Ticketed event: Workshop Ticket - $35.00
Abstract - Dominant social norms in the U. S. perpetuate sexism, nationalism, racism, patriarchy, heterosexism, classism, ethnocentrism, and ableism. Social norms are often learned indirectly because humans are evolutionarily wired to notice dominant social norms and abide by them. How can we mitigate the impact that dominant social norms have in our organizational spheres of influence? Understanding the diffuse and ubiquitous ways in which dominant social norms function assists those who aim to deconstruct dominant social norms. Additionally, that knowledge assists in the design, construction, and implementation of replacement social norms that are more inclusive.

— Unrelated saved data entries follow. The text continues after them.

PBEsol predicts that tetragonal CdP2 has a Wulff-shape surface energy Σγ_hkl A_hkl/ΣA_hkl of 0.62 J/m², a Wulff area fraction of the main facet family of 34 %, an equilibrium crystal shape (ECS) flatness of 1.24, an elongation of the Wulff shape of 1, a degree of sphericity of the equilibrium crystal habit of 0.92 and an E_f of a 5 nm nanoparticle of -0.010 eV atom⁻¹.
r2SCAN gives Hf2SnO5 in Pmmn, #59 a calculated density of 8.84 g/cm³ and an atomization energy per atom of 6.74 eV atom⁻¹.
HSE06 gives ordered Ba0.5Ca0.5Al2O4 in Imm2, #44 a computed minimum direct energy gap of 6.67 eV, a computed band gap with SOC of 6.33 eV, a calculated density of 3.72 g/cm³ and a decomposition energy ΔE_d (compound minus competing phases) of -9 meV per atom.
r2SCAN gives TiTaAlC in P-3m1 a computed band gap of 0.00 eV.
r²SCAN+rVV10 predicts that RbCu2In9 in P6/mmm, #191 has an atomic volume of 25.1 Å³ per atom.
r2SCAN gives a (1 1 0)-oriented surface of ordered Ba0.5Sr0.5Hf0.0625Ti0.9375O3 in Imm2, #44 a surface energy γ of 1.15 J/m².
r2SCAN gives NaBa4Al2B8O18Cl3 in P42nm a formation energy of -2.92 eV atom⁻¹.
r2SCAN predicts that a (10-11)-oriented surface of Pd7Ag6 in R-3m, #166 has a surface energy γ of 1.19 J/m².
r2SCAN gives Ti16Sn3VO40 in P1, #1 a calculated density of 4.69 g/cm³, a decomposition energy ΔE_d (compound minus competing phases) of 27 meV per atom and an atomization energy per atom of 6.43 eV atom⁻¹.
r2SCAN predicts that GaZr4N3 in P63/mmc (face: (0 0 1), rich: N) has a (001) surface energy γ for the lowest-energy termination at the nitrogen-rich limit of 2.08 J/m² and a work function of the most stable (001) termination in the N-rich limit of 4.26 eV.
r2SCAN predicts that stannite Cu2HgSnSe4 (face: (0 0 1)) has a Wulff-shape surface energy Σγ_hkl A_hkl/ΣA_hkl of 0.35 J/m², a Wulff area fraction of the main facet family of 40 %, an equilibrium crystal shape (ECS) flatness of 1.29, an elongation of the Wulff shape of 1, a degree of sphericity of the equilibrium crystal habit of 0.93 and an E_f of a 5 nm nanoparticle of -0.264 eV atom⁻¹.
r2SCAN gives Ba24Sn7RuO40 in C2, #5 (remark: the magnetic order is undecided) a total magnetic moment per atom of 0.03 μB per atom.
r²SCAN+D4 gives AlSiS in R-3m, #166 an atomic volume of 21.4 Å³ per atom.
r2SCAN gives ZrTi5N6 in C2/m, #12 a shear modulus μ of 184 GPa and an elastic modulus of 453 GPa.
r2SCAN gives TmFe2Al in Pmma, #51 an incompressibility of 96 GPa.
r2SCAN predicts that Li2IrGa in F-43m, #216 has a formation energy of -0.45 eV atom⁻¹.
r2SCAN gives Pd3Al in Pm-3m, #221 a calculated density of 9.91 g/cm³, a decomposition energy ΔE_d (compound minus competing phases) of 50 meV per atom, an atomization energy per atom of 4.57 eV atom⁻¹ and a DOS(E_F) of 0.74 per eV per atom.
r²SCAN+U predicts that NiV2Te2O10 in P-1, #2 has a computed minimum direct energy gap of 2.32 eV.
r²SCAN+rVV10 gives K2DyCl5 in Pnma (remark: 4f levels left out) a computed band gap of 5.49 eV.
the Hubbard-I limit (on PBEsol, with multiplets scaled to measurement) gives Pr3TmO6 in R-3 a valence state of the f-block ion (Hubbard-I limit) of 3 and a valence-band-to-f charge-transfer energy in the Hubbard-I approximation of 5.5 eV.
r2SCAN gives the (110) surface of Fe5Si2B in I4/mcm a surface energy γ of 2.19 J/m².
r2SCAN gives La3AsS3 in P2_13, #198 an atomic volume of 24.9 Å³ per atom.
r²SCAN+rVV10 predicts that CClF3 in Cmc2_1, #36 has a total magnetic moment per atom of 0.00 μB per atom.
r2SCAN gives Sr2GaO3Br in P4/nmm, #129 a formation energy of -2.64 eV atom⁻¹.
DFT results

| crystal | space group | system | method | result |
|---|---|---|---|---|
| magnesia (MgO) | - | Co interstitial (Co$_\text{i}$) | hybrid DFT (HSE06) | transition level above valence band (0/-1) 6.44 eV; transition level below conduction band (0/-1) 0.10 eV |
| MgSeO4 | Cmcm | neutral Mg vacancy, Mg-rich | DFT (r2SCAN) | formation energy 10.29 eV |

With DFT-r2SCAN, we obtain for Na2MgSn5 in I-42d a density of 4.56 g/cm³ and a cohesive energy of 2.71 eV/atom.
## ScCo5 (P6/mmm)
DFT-PBEsol results
enthalpy of formation: -0.10 eV per atom

## H$_2$Pb$_2$O$_3$ (No. 164)
rev-vdW-DF2 results
enthalpy of formation: -1.04 eV per atom

## Ti5Ta (Amm2)
MS-PBEl results
remark: doubtful: it includes the strain energy of another functional's geometry
enthalpy of formation: 0.06 eV per atom

## TaAuGa$_2$ (No. 123)
PET-OMat-S (machine-learned potential) results
enthalpy of formation: -0.16 eV per atom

DFT results

formula; symmetry; theory; mean atomic volume [A^3/atom]
GaAl₅Sb₅As; No. 6; SevenNet-l3i5 (machine-learned potential); 29
CoNi₂; No. 164; PET-OMat-S (machine-learned potential); 11
ordered AlAs₀.₅Sb₀.₅; No. 25; PBEsol; 26
ordered LiZnAs₀.₂₅P₀.₇₅; No. 215; PET-OMAD-S (machine-learned potential); 16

| Crystal | Symmetry | Method | Remark | Hole effective mass (harmonic mean over directions) [mₑ] |
|---|---|---|---|---|
| AgGaSiSe4 | I-4 | DFT (PBEsol) | doubtful | 1.337 |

Computed values

Formula  Case  Functional  Remark  (+1/0) charge transition level above the VBM of 4H-SiC [eV]
Si dangling bond (backed by three C) with P in place of the Si near the interface of SiO2 on the polar faces of 4H-SiC (model 3)  0.7 Å into the 4H-SiC from interface 1, the Si face, (0001), of 4H-SiC against SiO2  DFT-HSE06  one site in one model; this method missed its lab check  0.70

r2SCAN run on orthorhombic IrCuB (Fdd2) finished: volume = 11.7 Å^3/atom; vs expt.: volume 11.74 Å³/atom (diffraction)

{"compound": "Ta11TcGe24", "space_group": "C222", "system": "dilute Tc solute", "method": "r²SCAN", "dopant heat of solution ΔH_sol [eV]": 0.08, "E_sol(dopant) at the solubility limit [eV]": 0.68, "change in supercell volume induced by a single dopant atom [Å³]": -4.0, "vacancy–solute binding energy Eb [eV]": 0.31}
{"compound": "UZr7B16", "space_group": "P6/mmm", "system": "dilute U solute", "method": "r²SCAN", "dopant heat of solution ΔH_sol [eV]": -0.17, "E_sol(dopant) at the solubility limit [eV]": 1.62, "change in supercell volume induced by a single dopant atom [Å³]": 7.1}
{"compound": "Zr7MoB16 (zirconium molybdenum boride)", "space_group": "P6/mmm", "system": "dilute Mo impurity", "method": "r²SCAN", "dopant heat of solution ΔH_sol [eV]": -0.64, "E_sol(dopant) at the solubility limit [eV]": 0.70, "change in supercell volume induced by a single dopant atom [Å³]": -5.4, "vacancy–solute binding energy Eb [eV]": 0.84}
{"compound": "Y7AmB16 (yttrium americium boride)", "space_group": "P6/mmm", "system": "dilute Am impurity", "method": "r²SCAN", "dopant heat of solution ΔH_sol [eV]": 1.23, "E_sol(dopant) at the solubility limit [eV]": 1.23, "change in supercell volume induced by a single dopant atom [Å³]": 1.5, "vacancy–solute binding energy Eb [eV]": 0.26}
{"compound": "HoMo15C8 (holmium molybdenum carbide)", "space_group": "P1", "system": "dilute Ho impurity", "method": "r²SCAN", "dopant heat of solution ΔH_sol [eV]": 0.14, "E_sol(dopant) at the solubility limit [eV]": 1.32, "change in supercell volume induced by a single dopant atom [Å³]": 8.0}
{"compound": "Mo26Sb", "space_group": "Im-3m", "system": "dilute Sb solute", "method": "r²SCAN", "dopant heat of solution ΔH_sol [eV]": 0.64, "E_sol(dopant) at the solubility limit [eV]": 0.64, "change in supercell volume induced by a single dopant atom [Å³]": 3.6, "vacancy–solute binding energy Eb [eV]": 0.69}
{"compound": "Ta48Ge15Sb", "space_group": "P1", "system": "dilute Sb solute", "method": "r²SCAN", "dopant heat of solution ΔH_sol [eV]": 0.22, "E_sol(dopant) at the solubility limit [eV]": 0.88, "change in supercell volume induced by a single dopant atom [Å³]": 7.4, "vacancy–solute binding energy Eb [eV]": 0.75}
{"compound": "Ru15IrSi16 (ruthenium iridium silicide)", "space_group": "Fm-3m", "system": "dilute Ir impurity", "method": "r²SCAN", "dopant heat of solution ΔH_sol [eV]": -0.19, "E_sol(dopant) at the solubility limit [eV]": 0.75, "change in supercell volume induced by a single dopant atom [Å³]": 1.8}
{"compound": "W16Mo15Ru", "space_group": "Immm", "system": "dilute Ru solute", "method": "r²SCAN", "remark": "with the Ru on W", "dopant heat of solution ΔH_sol [eV]": 0.71, "E_sol(dopant) at the solubility limit [eV]": 0.78, "change in supercell volume induced by a single dopant atom [Å³]": -2.1, "vacancy–solute binding energy Eb [eV]": 0.50}
{"compound": "Hf15MoC16", "space_group": "R-3m", "system": "dilute Mo solute", "method": "r²SCAN", "dopant heat of solution ΔH_sol [eV]": 0.09, "E_sol(dopant) at the solubility limit [eV]": 0.48, "change in supercell volume induced by a single dopant atom [Å³]": -5.6, "vacancy–solute binding energy Eb [eV]": 0.45}
{"compound": "LiMg7B16 (lithium magnesium boride)", "space_group": "P6/mmm", "system": "dilute Li impurity", "method": "r²SCAN", "dopant heat of solution ΔH_sol [eV]": 0.17, "E_sol(dopant) at the solubility limit [eV]": 0.67, "change in supercell volume induced by a single dopant atom [Å³]": -1.9, "vacancy–solute binding energy Eb [eV]": 0.05}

CdHg6Se3Te4 (R3m)
functional: Stillinger-Weber (force field)
lowest optical phonon at the zone centre (negative if imaginary): 17.51 cm⁻¹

In this workshop, participants use the Colluding, Colliding, and Contending with Dominant Social Norms Model (Chandler, 2017) to practice identifying dominant social norms operating in STEM environments. After identifying dominant social norms, participants identify the ways in which they are interacting with those norms; individuals do not always interact with dominant norms in the same way. People can collude, collide, or contend with the same norm in various situations at various times. That variability, coupled with the fact that many social norms are operating at the same time in all situations, results in a high degree of complexity. The model used in this workshop brings clarity in examining that complexity.
Understanding how dominant social norms operate through the three main ways of interacting with them (i.e., colluding, colliding, and contending) equips participants with an analytical tool they can deploy in their organizations. After participants practice using the model in their small groups in this workshop, they develop a plan of action focusing on an explicit objective or responsibility in their organization where this model can assist them in tackling the challenges.

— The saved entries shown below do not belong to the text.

Computed values

InGaZnO₄ (amorphous, quench rate = 270 K/ps), O atom (of those within 4 Å) whose 1s level changes most at interstitial H (charge -1) by LAK on r2SCAN geometries (remark: such values missed their lab check; a learned potential made the glass; some sites aren't minima in HSE06; some sites include a lasting rearrangement of the glass; most sites probably have a lower form) -> average magnitude of C_Q = e²qQ/h for ¹⁷O over the 3 sites with a bonding environment of 1 In and 2 Ga 5.09 MHz, size of the quadrupole coupling C_Q of ¹⁷O (mean over the 4 sites where it's bonded to 1 In, 1 Ga and 1 Zn) 5.29 MHz, size of the quadrupole coupling C_Q of ¹⁷O (mean over the 4 sites where it's bonded to 1 In, 1 Ga and 2 Zn) 2.56 MHz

rhombohedral CuCrS2 (R3m), (11-20)-oriented surface, 3.5 Å thick film; LDA+U; net magnetic moment μ 0.8 μB/atom
Ba3Zr2HfO9 (P-3m1), In substituting for Ba (site 2 of 2), 1 in 6; revPBE (remark: doubtful: it includes the strain energy of another functional's geometry); energy of substitution 5.5 eV
rhombohedral MnBi2S4 (R-3m); DFT (LDA); net magnetic moment μ 0.7 μB/atom
tetragonal Bi2O2Te (I4/mmm), (101)-oriented surface, 7.6 Å thick film; DFT-PBEsol; γ_surf 0.5 J/m2
monoclinic ordered PbS0.8Se0.2 (C2/m), neutral V(S) (site 1 of 2), 30-atom cell, μ_i = μ_i(pure element); DFT-PBEsol; formation energy 2.1 eV
ordered Sc0.5In0.5N, thin (110)-oriented layer, approximately 9 Å thick, {100} in cubic notation; DFT-PBE (remark: doubtful: the gap is so narrow that the bands may be crossed or inverted); calculated band-gap energy 0.1 eV
tetragonal VSnO4 (I4_1md); DFT-r2SCAN; hole effective mass (harmonic mean over directions) 3.096 m0; maximum spin magnetic moment on a single atom 1.030 μB
α-Sc, (0001)-oriented surface, 10.2 Å thick film; DFT-PBE (remark: doubtful: it includes the strain energy of another functional's geometry); γ_surf 1.3 J/m2
monoclinic SiO2 (C2); r2SCAN0; calculated widest band gap in the vicinity of the Fermi level 8.656 eV; calculated E_gap (HOMO-LUMO) 8.656 eV; vs experiment: SiO2 (quartz, P3121): band gap 9.0 eV (approximate)
tetragonal RuCoAl2 (P4/mmm), (110)-oriented surface, 6.2 Å thick film; DFT-PBEsol; γ_surf 2.5 J/m2
monoclinic CdZn5Se5Te (Cm); DFT (LDA); calculated widest band gap in the vicinity of the Fermi level 0.821 eV; calculated E_gap (HOMO-LUMO) 0.821 eV
TiTaSi4 (C2), Sn substituting for Si (site 1 of 4), 1 in 20; PW91 (remark: doubtful: it includes the strain energy of another functional's geometry); energy of substitution 1.6 eV
α-Al2O3 (R-3c), (0001)-oriented surface, 6.6 Å thick film; HSE06@PBE; calculated band-gap energy 6.6 eV; vs experiment: bulk Al2O3 (R-3c): band gap 9.0 eV
CaAsTe3 (R-3), sheet, 1 layer; HSE06@PBE; calculated lowest direct band-gap energy E_dir 1.410 eV
BaGa2As2 (P21/c), (010) surface, 14.8 Å film; HSE06@PBE; calculated band-gap energy 1.4 eV
HfZrO4 (I-4m2); PBEsol+U; V/N 14 Å3/atom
First-principles data

According to r2SCAN meta-GGA, Zr4W3Re5 (R-3m) (partner: Ag(111), face: (0 1 8)) has a r2SCAN work of adhesion to Ag(111) of 2.54 J/m^2.

At the r2SCAN meta-GGA level, Sc3Hf2B4N3 (No. 186) (partner: Ag(111)) shows a r2SCAN work of adhesion to Ag(111) of 2.83 J/m^2.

Computed values

Formula  System  Method  Remark  E_act vs. separately adsorbed reactants [eV]
Langmuir–Hinshelwood step acac(a) + H2O(a) → Hacac(a) + OH(a) over Rh(211)  Hacac: acetylacetone (enol), acac: acetylacetonate  r²SCAN+rVV10//rev-vdW-DF2  the same calculation in rev-vdW-DF2 missed its lab check; the slab's lower magnetic state isn't used  0.31
conversion of adsorbed CH2C(CH)CH2 and adsorbed oxygen into adsorbed CH2C(C)CH2 and adsorbed OH on Ru(10-15)  -  rev-vdW-DF2  this method missed its lab check  1.56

Computed values

tetragonal LaNbO4 (lanthanum niobate) [No. 88] (uniaxial strain ε = +1.5% along [001]) was studied in DFT (r2SCAN), where its minimum optical phonon frequency ω_min at the Γ point (imaginary modes negative) equals 84.66 cm^-1, its average high-frequency dielectric constant equals 4.301, its polarization-averaged long-wavelength refractive index equals 2.074 and its birefringence Δn (ne − no) equals -0.047. In the lab, unstrained LaNbO4 (C2/c) shows a refractive index of 2.2 (at 589 nm, greatest principal value).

Form groups and complete pre-test (30)
Explanation of the model (45)
Groupwork - Identify dominant norms and collusions, collisions, and contentions with them (60)
Groups report out (30)
Lunch – with groups (45)
Groupwork - Identify equity norms and collusions, collisions, and contentions with them (30)
Groupwork - Identify sanctioning actions (30)
Groupwork – Develop plan of action (30)
Complete post-test and report out (45)
Chandler, J. L. S. (2017). Examining Interactions with Dominant Social Norms. In Teaching Resources and Innovations Library for Sociology. Washington, DC: American Sociological Association.
Jennifer Chandler has a Ph.D. in Leadership and her research examines the impact of dominant social norms in leadership processes. She teaches leadership courses in the College of Integrative Sciences and Arts at Arizona State University. She serves as the Leadership Advisor for the Center for Bio-mediated and Bio-inspired Geotechnics (CBBG) Engineering Research Center where she develops and teaches leadership and mentorship curriculum.
Jean Larson has a Ph.D. in Educational Technology, postgraduate training in Computer Systems Engineering, and many years of experience teaching and developing curriculum in various learning environments. She has taught technology integration and teacher training to undergraduate and graduate students at Arizona State University, students at the K-12 level locally and abroad, and various workshops and modules in business and industry. Dr. Larson is experienced in the application of instructional design, delivery, evaluation, and specializes in eLearning technologies for training and development. Her research interests focus on efficient and effective online learning, and how instructors are prepared to teach in digital environments. She coordinates outreach events for the Center for Bio-mediated and Bio-inspired Geotechnics (CBBG) with local school districts and organizations, various centers on the ASU campus, and summer programs for teachers, high school students and undergraduates. She also develops CBBG curriculum for learners at the K-12, college, and professional development levels.